[[ TEXT EXCERPT open ]]

Mr Tome would then inform him of the rate of exchange he would
require
and, if he agreed to it, he would pay the required sum in
Zimbabwe dollars to whomsoever Mr Tome identified.
[16]
The first respondent agreed to this plan with alacrity. Pursuant
thereto he provided the required order forms from time to
time and,
in due course, was told by Mr Tome whom he should pay and how much in
Zim dollars. The majority of these payments were
deposited into what
purported to be a Reserve Bank account at the appellant bank,
although some were made to a company of Mr Tome’s
known as
Fourfort Enterprises and a few to other individuals. The appellant
would then pay the desired funds in US dollars to Cardinal
and,
pursuant to this, proof of such payment would be provided by Mr Tome
to the respondents by way of what is known as a swift
form. This the
respondents would send on to Baobab, the administrators of Cardinal,
for administration purposes in order for them
to verify that the
funds had been received by Cardinal in its Swiss bank account. When
that had been done, Baobab would be instructed
to make payments on
behalf of Cardinal to Haus’s suppliers.
[17]
The respondents’ case initially, was that they were doing no
more than buying Mr Tome’s surplus funds. During
cross-examination of the first respondent, this morphed into them
buying foreign currency from whoever Mr Tome identified,

although the latter was responsible for arranging with the appellant
to have the US dollars that the respondents needed and paid
for in
Zim dollars transferred to Cardinal’s Swiss bank account. The
first respondent, however, denied all knowledge of the
protocols of
the bank and precisely how this was being done.
[18]
The keystone of the respondents’ case was that they did not
think it had been unlawful for Mr Tome to sell them his,
or anyone
else’s, surplus funds. The first respondent, who gave this
evidence, is an obviously astute businessman. In 2007,
he closed the
Cardinal account with AKB in Zürich and switched the funds that
had been held in that account to another Swiss
bank, Bank Safra, in
an account in the name of Execulink 55; and thereafter from there to
another Safra Bank account held in the
name of Triumph SA, that being
a company registered in Panama of whom the respondents and their
children are the beneficial owners.

[[ TEXT EXCERPT closed ]]

▶ **WHAT THIS EXERCISE ASKS**
1. Using the court text excerpt, explain in one to three sentences why the respondents sent the swift form on to Baobab.
2. Paragraph [16] of the court text excerpt describes where the payments in Zim dollars went. List all of the destinations or recipients it gives for them.

[[ EXTRACTED MATERIAL open ]]

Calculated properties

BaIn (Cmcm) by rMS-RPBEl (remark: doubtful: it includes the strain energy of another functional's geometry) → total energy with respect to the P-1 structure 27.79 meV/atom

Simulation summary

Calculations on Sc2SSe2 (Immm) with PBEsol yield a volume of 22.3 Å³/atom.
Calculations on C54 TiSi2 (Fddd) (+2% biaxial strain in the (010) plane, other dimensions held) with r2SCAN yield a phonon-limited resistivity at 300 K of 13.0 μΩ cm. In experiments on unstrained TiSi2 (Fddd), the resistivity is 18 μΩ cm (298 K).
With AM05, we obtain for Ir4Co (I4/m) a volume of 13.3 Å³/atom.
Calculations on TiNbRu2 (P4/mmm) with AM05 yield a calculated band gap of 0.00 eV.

[[ EXTRACTED MATERIAL closed ]]
[[ EXTRACTED MATERIAL open ]]

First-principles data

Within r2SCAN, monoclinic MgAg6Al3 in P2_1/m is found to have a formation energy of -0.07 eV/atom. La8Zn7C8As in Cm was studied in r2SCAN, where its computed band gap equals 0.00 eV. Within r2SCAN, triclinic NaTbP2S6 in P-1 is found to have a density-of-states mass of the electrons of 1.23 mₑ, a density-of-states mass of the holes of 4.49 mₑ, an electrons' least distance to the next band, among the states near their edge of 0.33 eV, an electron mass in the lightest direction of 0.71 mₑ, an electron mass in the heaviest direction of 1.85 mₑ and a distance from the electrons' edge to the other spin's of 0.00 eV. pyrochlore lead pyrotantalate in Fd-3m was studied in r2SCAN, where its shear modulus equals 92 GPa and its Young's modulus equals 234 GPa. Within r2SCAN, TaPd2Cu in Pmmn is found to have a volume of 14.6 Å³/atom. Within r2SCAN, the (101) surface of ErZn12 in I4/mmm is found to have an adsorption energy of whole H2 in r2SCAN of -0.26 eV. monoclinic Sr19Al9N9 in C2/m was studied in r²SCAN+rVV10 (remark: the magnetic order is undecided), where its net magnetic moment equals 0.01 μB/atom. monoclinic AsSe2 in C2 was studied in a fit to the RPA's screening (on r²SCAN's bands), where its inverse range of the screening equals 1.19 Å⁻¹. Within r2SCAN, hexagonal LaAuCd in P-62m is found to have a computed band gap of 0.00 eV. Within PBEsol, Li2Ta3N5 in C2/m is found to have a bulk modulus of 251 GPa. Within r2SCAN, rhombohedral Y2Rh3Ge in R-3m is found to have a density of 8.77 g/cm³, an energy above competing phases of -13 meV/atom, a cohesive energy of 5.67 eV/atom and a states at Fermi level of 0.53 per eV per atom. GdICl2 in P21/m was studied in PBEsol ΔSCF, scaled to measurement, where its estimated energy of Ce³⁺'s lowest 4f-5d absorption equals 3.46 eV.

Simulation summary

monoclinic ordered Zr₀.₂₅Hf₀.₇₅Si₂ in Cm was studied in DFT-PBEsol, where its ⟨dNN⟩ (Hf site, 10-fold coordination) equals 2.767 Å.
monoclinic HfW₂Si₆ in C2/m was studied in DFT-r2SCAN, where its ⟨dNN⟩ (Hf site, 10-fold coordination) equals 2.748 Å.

[[ EXTRACTED MATERIAL closed ]]
[[ EXTRACTED MATERIAL open ]]

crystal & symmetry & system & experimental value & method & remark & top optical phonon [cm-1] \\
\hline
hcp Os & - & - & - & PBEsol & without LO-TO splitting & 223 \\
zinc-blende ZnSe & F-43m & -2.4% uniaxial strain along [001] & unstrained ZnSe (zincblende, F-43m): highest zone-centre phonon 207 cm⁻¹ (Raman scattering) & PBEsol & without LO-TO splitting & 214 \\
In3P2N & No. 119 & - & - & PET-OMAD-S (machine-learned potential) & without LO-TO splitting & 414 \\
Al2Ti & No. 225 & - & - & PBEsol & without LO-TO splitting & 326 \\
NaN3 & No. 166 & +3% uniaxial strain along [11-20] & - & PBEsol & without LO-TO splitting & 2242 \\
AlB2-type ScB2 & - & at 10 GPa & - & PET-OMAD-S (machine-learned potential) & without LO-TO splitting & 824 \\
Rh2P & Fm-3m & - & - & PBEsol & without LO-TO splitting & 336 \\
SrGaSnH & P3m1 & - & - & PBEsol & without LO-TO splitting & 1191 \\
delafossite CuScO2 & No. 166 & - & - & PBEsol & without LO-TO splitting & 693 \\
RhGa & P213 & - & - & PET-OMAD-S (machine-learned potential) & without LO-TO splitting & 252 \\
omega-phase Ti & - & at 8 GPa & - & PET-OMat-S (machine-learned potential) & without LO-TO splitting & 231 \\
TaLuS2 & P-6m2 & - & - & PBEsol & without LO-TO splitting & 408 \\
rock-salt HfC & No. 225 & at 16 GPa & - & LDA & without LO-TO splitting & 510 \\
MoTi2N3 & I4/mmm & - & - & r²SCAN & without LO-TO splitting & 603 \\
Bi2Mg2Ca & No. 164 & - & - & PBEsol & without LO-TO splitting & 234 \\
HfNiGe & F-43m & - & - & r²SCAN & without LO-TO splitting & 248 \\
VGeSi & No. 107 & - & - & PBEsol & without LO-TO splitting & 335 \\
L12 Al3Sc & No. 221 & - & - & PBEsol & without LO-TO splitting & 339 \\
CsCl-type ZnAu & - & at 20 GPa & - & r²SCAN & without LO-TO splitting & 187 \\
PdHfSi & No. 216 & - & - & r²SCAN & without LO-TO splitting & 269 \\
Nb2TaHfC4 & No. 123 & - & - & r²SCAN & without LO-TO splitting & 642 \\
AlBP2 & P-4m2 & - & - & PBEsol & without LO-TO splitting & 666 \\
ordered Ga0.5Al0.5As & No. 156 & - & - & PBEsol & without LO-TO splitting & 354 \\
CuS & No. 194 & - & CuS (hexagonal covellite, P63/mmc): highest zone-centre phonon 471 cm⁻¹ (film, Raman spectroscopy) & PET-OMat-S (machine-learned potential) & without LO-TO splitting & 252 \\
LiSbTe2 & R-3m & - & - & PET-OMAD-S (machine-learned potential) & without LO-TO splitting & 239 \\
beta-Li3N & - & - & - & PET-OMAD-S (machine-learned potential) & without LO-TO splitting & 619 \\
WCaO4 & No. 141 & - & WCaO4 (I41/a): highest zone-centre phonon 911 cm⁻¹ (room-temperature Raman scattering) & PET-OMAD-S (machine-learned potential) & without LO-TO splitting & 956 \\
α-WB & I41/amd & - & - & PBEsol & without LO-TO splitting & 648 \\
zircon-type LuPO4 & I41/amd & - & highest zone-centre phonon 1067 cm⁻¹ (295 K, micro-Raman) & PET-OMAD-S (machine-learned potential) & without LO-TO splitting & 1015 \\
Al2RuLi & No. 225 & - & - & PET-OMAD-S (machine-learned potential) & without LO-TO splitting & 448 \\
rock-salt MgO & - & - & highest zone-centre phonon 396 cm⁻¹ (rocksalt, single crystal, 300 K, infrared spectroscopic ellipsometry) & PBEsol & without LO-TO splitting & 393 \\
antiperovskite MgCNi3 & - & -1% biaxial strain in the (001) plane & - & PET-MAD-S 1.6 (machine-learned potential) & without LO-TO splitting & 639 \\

[[ EXTRACTED MATERIAL closed ]]

▶ **ANSWERS GIVEN**
1. The respondents sent the swift form on to Baobab, the administrators of Cardinal, for administration purposes. It was meant to enable them to verify that the funds had been received by Cardinal in its Swiss bank account.

2.
- What purported to be a Reserve Bank account at the appellant bank (the majority of the payments)
- Fourfort Enterprises, a company of Mr Tome's (some of the payments)
- Other individuals (a few of the payments)